- **PROBLEM TO WORK ON**
Print, in exact form, the lines below from the one containing "r²SCAN | -3.3 | 8.6 |" through the one containing "r2SCAN+rVV10 predicts that L12", and omit all others.

Stored items:
··········

LAK on r2SCAN geometries gives a Zn atom (bonded to 5 O; 3.63 Å from the defect) at an O vacancy holding one H (charge +1; as H on metal; the missing O was bonded to 3 In and 1 Ga; nearest metals In at 2.1 Å, In at 2.2 Å, Ga at 2.3 Å, In at 2.3 Å and Ga at 3.3 Å) in amorphous InGaZnO₄ (a-InGaZnO₄) (remark: such values missed their lab check; a learned potential made the glass; the sign means little, as η is near 1) a quadrupole coupling C_Q of ⁶⁷Zn of -21.7 MHz.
formula  space group  case  method  result
C₂Hf₃N₂Ti  Cmmm  -  LAK  D(E) averaged from about 0.2 eV below to about 0.2 eV above EF 0.260 states/eV per atom
C₃GeSi₄  P4̄3m  +0.5% biaxial strain in the (001) plane  HSE06 hybrid DFT  D(E) averaged from about 0.2 eV below to about 0.2 eV above EF 0.058 states/eV per atom
Ba2CaAl  P4/mmm  -  HSE06 hybrid DFT  D(E) averaged from about 0.2 eV below to about 0.2 eV above EF 0.634 states/eV per atom; Fermi-surface average of vF 3.803 10⁵ m/s
AsC₂SeZr₄  P6̄m2  -  HSE12s+SOC  D(E) averaged from about 0.2 eV below to about 0.2 eV above EF 0.325 states/eV per atom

First-principles data

* Zn$_{8}$S$_{3}$SeTe$_{4}$ in P3m1, no. 156: Stillinger-Weber (force field) c$_{44}$ 28.14 GPa, ν$_{H}$ 0.327, polycrystalline P-wave velocity 5.209 km s⁻¹, transverse wave speed c$_{T}$ in a polycrystalline solid 2.642 km s⁻¹, Θ$_{D}$ (elastic) 303.2 K
* CaCl$_{2}$ in P$\bar{3}$m1, no. 164: HSE06+D3(BJ) calculated bandgap energy 6.77 eV [lab value: CaCl2 (Pnnm): band gap = 10.5 eV (single crystal, XPS and quantum yield)]
* δ′-NbN in P63/mmc, +1.6% uniaxial strain along [0001]: DFT (LDA) (remark: without LO-TO splitting) highest phonon wavenumber at q = 0 (without LO–TO splitting) 661 cm-1
* BiRhCl6 in C2: HSE06+D3(BJ) average electron effective mass 1.45 m_e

Simulation summary

## Pt2AsSe (P-6m2)
r2SCAN+rVV10 results
net magnetic moment μ: 0.0 μB per atom

## NaErMo2O8 (I-4)
r2SCANh results
remark: 4f moments left out
net magnetic moment μ: 0.0 μB per atom

## Y3TlO6 (R-3)
r²SCAN results
net magnetic moment μ: 0.0 μB per atom

## Sn2InS4 (Cmmm)
r2SCAN+rVV10 results
net magnetic moment μ: 0.0 μB per atom

## Ti2SbO2 (I4/mmm)
r²SCAN results
net magnetic moment μ: 0.0 μB per atom

## Nb3KO8 (P21/c)
r²SCAN results
net magnetic moment μ: 0.0 μB per atom

## SbAsSe3 (P21/c)
r2SCAN+rVV10 results
net magnetic moment μ: 0.0 μB per atom

## Ti4LiN5 (C2/m)
r²SCAN results
net magnetic moment μ: 0.0 μB per atom

## Zr3SbN (Cmcm)
r²SCAN results
net magnetic moment μ: 0.0 μB per atom

## CuGdLiTe4 (Pmm2)
r²SCAN results
remark: the magnetic order is undecided
net magnetic moment μ: 0.0 μB per atom

## IrSc2Li (Fm-3m)
r²SCAN results
net magnetic moment μ: 0.0 μB per atom

## MnCu4Se4 (I-42m)
r²SCAN results
net magnetic moment μ: 0.3 μB per atom

## ZnLaCa2 (Cmcm)
r2SCAN+rVV10 results
remark: the magnetic order is undecided
net magnetic moment μ: 0.1 μB per atom

## ReMnBa2O6 (Fm-3m)
r²SCAN results
net magnetic moment μ: 0.4 μB per atom
lab value: saturation moment per atom = 0.391 μB

## β-K2SO4-type ZnRb2Br4
r²SCAN results
net magnetic moment μ: 0.0 μB per atom

## Ga2PdLu (Cmcm)
r²SCAN results
net magnetic moment μ: 0.0 μB per atom

## SmKS2 (R-3m)
HSE06 results
remark: 4f moments left out
net magnetic moment μ: 0.0 μB per atom

## ZnBi4O9 (P2/c)
r²SCAN results
net magnetic moment μ: 0.0 μB per atom

## Ca2AsI (R-3m)
r²SCAN results
net magnetic moment μ: 0.0 μB per atom

## Ag3K3P2 (R-3m)
r2SCAN+rVV10 results
net magnetic moment μ: 0.0 μB per atom

## TaHf2Si2 (P4/mbm)
r²SCAN results
net magnetic moment μ: 0.0 μB per atom

## Sb3S4Cl (C2/m)
HSE06 results
net magnetic moment μ: 0.0 μB per atom

## Pd6Nd3Sb5 (Pmmn)
r²SCAN results
remark: 4f moments left out
net magnetic moment μ: 0.0 μB per atom

## Cu3AsSe2S2 (C2)
B3LYP results
net magnetic moment μ: 0.0 μB per atom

| Compound | Space group | Case | Functional | Volume per atom [A^3/atom] | observed |
|---|---|---|---|---|---|
| FeIr4Rh | Pmmm | - | r2SCAN | 13.8 | - |
| Nb2O7Ti4 | I4/mmm | - | r2SCAN | 10.9 | - |
| Ca2H4Ru | I4/mmm | - | r2SCAN | 12.6 | - |
| NaZnNb3O9 | Cc | - | r2SCAN | 12.2 | - |
| KAlTiO4 | Pnn2 | - | r2SCAN | 16.0 | - |
| Y2S3 | R-3c | no spin | r2SCAN+rVV10 | 25.1 | Y2S3 (P21/m): volume 23.57 Å³/atom (293 K, diffraction) |
| Li4MgSi2 | R3m | - | r2SCAN | 15.4 | - |
| CsNaTe3Zr | Cmcm | - | r2SCAN | 36.0 | - |
| SiO2 | P21 | - | r2SCAN+rVV10 | 15.8 | SiO2 (P3221): volume 12.57 Å³/atom (diffraction) |
| Ga2SSr2 | R-3m | - | r2SCAN | 26.5 | - |
| Ba3ZnNb2O9 | P-3m1 | - | r2SCAN | 13.8 | - |
| BNa3O3 | Pnnm | - | r2SCAN | 11.9 | BNa3O3 (P21/c): volume 12.18 Å³/atom (diffraction) |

| Crystal | Symmetry | Functional | Real part ε1 of the complex permittivity for 633 nm light | Absorptive part ε2 of the complex permittivity for 633 nm light |
|---|---|---|---|---|
| AgIr3Sb4Sr2 | P-4m2 | r²SCAN | -3.3 | 8.6 |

First-principles data

(100) cubic InFe3 surface [Pm-3m] by r2SCAN -> E_surf 1.74 J m-2
monoclinic TiCuO3 [P21/c] by r2SCAN, with faces that a learned potential relaxed and DFT didn't -> nanoparticle formation energy ΔEf at a size of 5 nm, using slab models relaxed only with a machine-learned interatomic potential -2.116 eV atom⁻¹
Simulation summary

DFT (PBE) predicts that LiMg₂Si (Fm-3m) has a volume of 18.1 Å³/atom.

DFT (r2SCAN) predicts that LiIrTe₂ (P-3m1) has an energy of formation of -0.60 eV/atom.

DFT (r2SCAN) gives BaY₂PtO₅ (P4/mbm) a calculated band gap of 3.11 eV.

DFT (r2SCAN) predicts that BaPt3 (R-3m) has a density of 12.18 g/cm³, an energy above competing phases of 0 meV/atom, a cohesive energy of 5.48 eV/atom and a states at Fermi level of 0.53 per eV per atom.

r2SCAN+rVV10 predicts that NiTiNbSe₆ (P3m1) has a calculated band gap of 0.00 eV.

NEVPT2 predicts that NaMgVO₄ (Pnma) has an energy of Ni²⁺'s ³T2 band of 0.81 eV, an energy of Ni²⁺'s ³T1(F) band of 1.45 eV and an energy of Ni²⁺'s ³T1(P) band of 3.11 eV.

hybrid DFT (HSE06) gives Ba₃Ag₄S₅ (R-3m) a calculated band gap of 2.26 eV.

r2SCAN+rVV10 predicts that L12 YIn₃ has a net moment of 0.00 μB/atom.

DFT (r2SCAN) predicts that Li₂CdPb(111) (F-43m) has a surface energy of 0.48 J/m2.

DFT (r2SCAN) gives PaPtZn₂ (Fm-3m) a density of 13.02 g/cm³, an energy above competing phases of 251 meV/atom, a cohesive energy of 4.12 eV/atom and a states at Fermi level of 0.21 per eV per atom.

DFT (r2SCAN) gives GaN: GaN with 1 C, 1 Ga and 1 O added, and 2 N removed, in charge state +1, structure a891b7 an energy from the start of -0.98 eV.

HSE06, with the vacuum from r2SCAN+rVV10 gives TlBiCl₆(0001) (P312) an ionisation energy by HSE06 of 8.12 eV and an electron affinity by HSE06 of 5.51 eV.

DFT (PBE) predicts that CuZn₃Te₄ (Pmn2₁) has a net moment of 0.00 μB/atom.

r2SCAN+rVV10 predicts that KSi₃P₃(010) (Pmn2₁) has an ionization energy of 3.90 eV.

DFT (r2SCAN) gives Ba₂ScAlSiO₇ (P2₁/m) a calculated band gap of 4.75 eV.

r2SCAN+U predicts that PbV2O7 (R-3) has a volume of 17.6 Å³/atom.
Simulation summary

Calculations on K3FeO4 [I4/mmm] with DFT (LDA) yield a highest spin magnetic moment among all atomic sites of 2.836 Bohr magnetons.

With DFT (LDA), we obtain for Zr3IrCoNiAl3 [P-6] a theoretical bandgap of 0.0 eV.

With DFT (PBEsol), we obtain for CaCrS2 [P4/nmm] a formation enthalpy of -1.1 eV/atom.

With PET-MAD-S 1.6 (machine-learned potential), we obtain for InGa4N2As3 [R3m] (-1.2% uniaxial strain along [11-20]) a cell volume per atom of 19 Å^3/atom.

In the lab, unstrained CdTe (zincblende, F-43m) shows a hole mass of 0.66 m_e. With MVS, we obtain for cadmium(II) telluride (CdTe) [P42/mnm] (+2.25% shear strain between [001] and [110]) a directionally averaged hole effective mass (harmonic mean) of 0.467 mₑ.

Calculations on Cu3Au-type TaIr3 with hybrid DFT (HSE06) yield an elastic modulus C44 of 293.6 GPa, a Poisson's ratio νH in the Hill approximation of 0.225, a polycrystalline longitudinal sound velocity of 5.683 km s⁻¹, a transverse sound velocity vt of the polycrystalline aggregate of 3.386 km s⁻¹ and a Debye temperature from elastic constants of 456.1 K.

When C3H6N8 (P-1) is measured, the volume is 8.57 Å³/atom (150 K, diffraction). With HSE06+D3(BJ), we obtain for C3H6N8 [P-1] a cell volume per atom of 9 Å^3/atom.

With DFT (r2SCAN), we obtain for Sr2CdZnO2Te2 [P3m1] a bulk elastic modulus of 50 GPa.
Calculated properties

[r²SCAN+rVV10] Co3Mn4S6Br2 (P-4m2): net spin moment = 0.00 μB per atom
[DFT-r2SCAN] Ba2LuTaO6 (barium lutetium tantalate) (#14): net spin moment = 0.00 μB per atom
[DFT-PBE] Zr3Pt3In2Te (#44): net spin moment = 0.00 μB per atom
[DFT-r2SCAN] ZrGeTe (#139): net spin moment = 0.00 μB per atom
[optB88-vdW] As2Se2S (#36): net spin moment = 0.00 μB per atom
[DFT-r2SCAN] TlCaZrF7 (#63): net spin moment = 0.00 μB per atom
[DFT-r2SCAN] Ba4Cu3ReO12 (R-3m) (remark: the magnetic order is undecided): net spin moment = 0.10 μB per atom
[DFT-PBE] I-copper tungsten selenide: net spin moment = 0.00 μB per atom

Ga4AsSb3 (Amm2), neutral As-on-Sb antisite (site 2 of 2), 32-atom cell, from the pure elements by PBE → energy of formation -0.27 eV
boron subphosphide (R3̄m), neutral interstitial oxygen atom (Oᵢ), P-rich case, periodic cell with 28 atoms by PBEsol (remark: doubtful: it includes the strain energy of another functional's geometry) → energy of formation -0.95 eV
SnSi4C5 (P3m1), neutral Sn vacancy, 40-atom cell, from the pure elements by PET-OMat-S (machine-learned potential) → energy of formation 3.79 eV
potassium tetrafluoroaluminate (P4/mbm), neutral fluorine interstitial (Fᵢ), pure-element reservoirs, 24-atom supercell by PBEsol → energy of formation 1.06 eV
AlB₅N₆ (Cm), neutral nitrogen monovacancy (V_N) (site 1 of 6), pure-element reservoirs, 36-atom supercell by LDA (remark: doubtful: it includes the strain energy of another functional's geometry) → energy of formation 7.91 eV
L11 CuPt, neutral copper monovacancy (V_Cu), Pt-rich case, periodic cell with 32 atoms by PBE → energy of formation 0.78 eV
AlInCu₂O₄ (R3̄m), neutral interstitial lithium atom (Liᵢ), pure-element reservoirs, 32-atom supercell by PBEsol → energy of formation -0.01 eV
NbCo2Al (P4/mmm), neutral Co-on-Nb antisite, 32-atom cell, from the pure elements by PBEsol → energy of formation 0.05 eV
AlPS₂Se₂ (P4̄), neutral phosphorus interstitial (Pᵢ), pure-element reservoirs, 24-atom supercell by PBE+D3(BJ) → energy of formation 1.22 eV
Al₂Zr₄CN (P3̄m1), neutral aluminum monovacancy (V_Al), pure-element reservoirs, 32-atom supercell by PBEsol → energy of formation 2.87 eV
GeSb₂Se₂Te₂ (R3m), neutral tellurium monovacancy (V_Te) (next to 3 Ge and 3 Sb), pure-element reservoirs, 28-atom supercell by rev-vdW-DF2 → energy of formation 1.52 eV
NiPtS₂ (R3m), neutral platinum monovacancy (V_Pt), pure-element reservoirs, 28-atom supercell by PET-OMat-S (machine-learned potential) (remark: doubtful: it includes the strain energy of another functional's geometry) → energy of formation 1.61 eV
Suzuki-type MnNa₆Cl₈, neutral sodium monovacancy (V_Na), pure-element reservoirs, 30-atom supercell by PET-OMat-S (machine-learned potential) → energy of formation 3.28 eV
Cd₄SSeTe₂ (P3m1), neutral selenium monovacancy (V_Se), pure-element reservoirs, 32-atom supercell by PET-OMat-S (machine-learned potential) → energy of formation 2.59 eV
Ba2CaWO6 (I4/m), neutral Ba-on-Ca antisite, 40-atom cell, from the pure elements by PBEsol → energy of formation 2.55 eV
delafossite CoPdO₂ (R3̄m), neutral oxygen monovacancy (V_O), pure-element reservoirs, 28-atom supercell by PBEsol (remark: doubtful) → energy of formation 3.24 eV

··········

- **FINAL ANSWER**
| AgIr3Sb4Sr2 | P-4m2 | r²SCAN | -3.3 | 8.6 |

First-principles data

(100) cubic InFe3 surface [Pm-3m] by r2SCAN -> E_surf 1.74 J m-2
monoclinic TiCuO3 [P21/c] by r2SCAN, with faces that a learned potential relaxed and DFT didn't -> nanoparticle formation energy ΔEf at a size of 5 nm, using slab models relaxed only with a machine-learned interatomic potential -2.116 eV atom⁻¹
Simulation summary

DFT (PBE) predicts that LiMg₂Si (Fm-3m) has a volume of 18.1 Å³/atom.

DFT (r2SCAN) predicts that LiIrTe₂ (P-3m1) has an energy of formation of -0.60 eV/atom.

DFT (r2SCAN) gives BaY₂PtO₅ (P4/mbm) a calculated band gap of 3.11 eV.

DFT (r2SCAN) predicts that BaPt3 (R-3m) has a density of 12.18 g/cm³, an energy above competing phases of 0 meV/atom, a cohesive energy of 5.48 eV/atom and a states at Fermi level of 0.53 per eV per atom.

r2SCAN+rVV10 predicts that NiTiNbSe₆ (P3m1) has a calculated band gap of 0.00 eV.

NEVPT2 predicts that NaMgVO₄ (Pnma) has an energy of Ni²⁺'s ³T2 band of 0.81 eV, an energy of Ni²⁺'s ³T1(F) band of 1.45 eV and an energy of Ni²⁺'s ³T1(P) band of 3.11 eV.

hybrid DFT (HSE06) gives Ba₃Ag₄S₅ (R-3m) a calculated band gap of 2.26 eV.

r2SCAN+rVV10 predicts that L12 YIn₃ has a net moment of 0.00 μB/atom.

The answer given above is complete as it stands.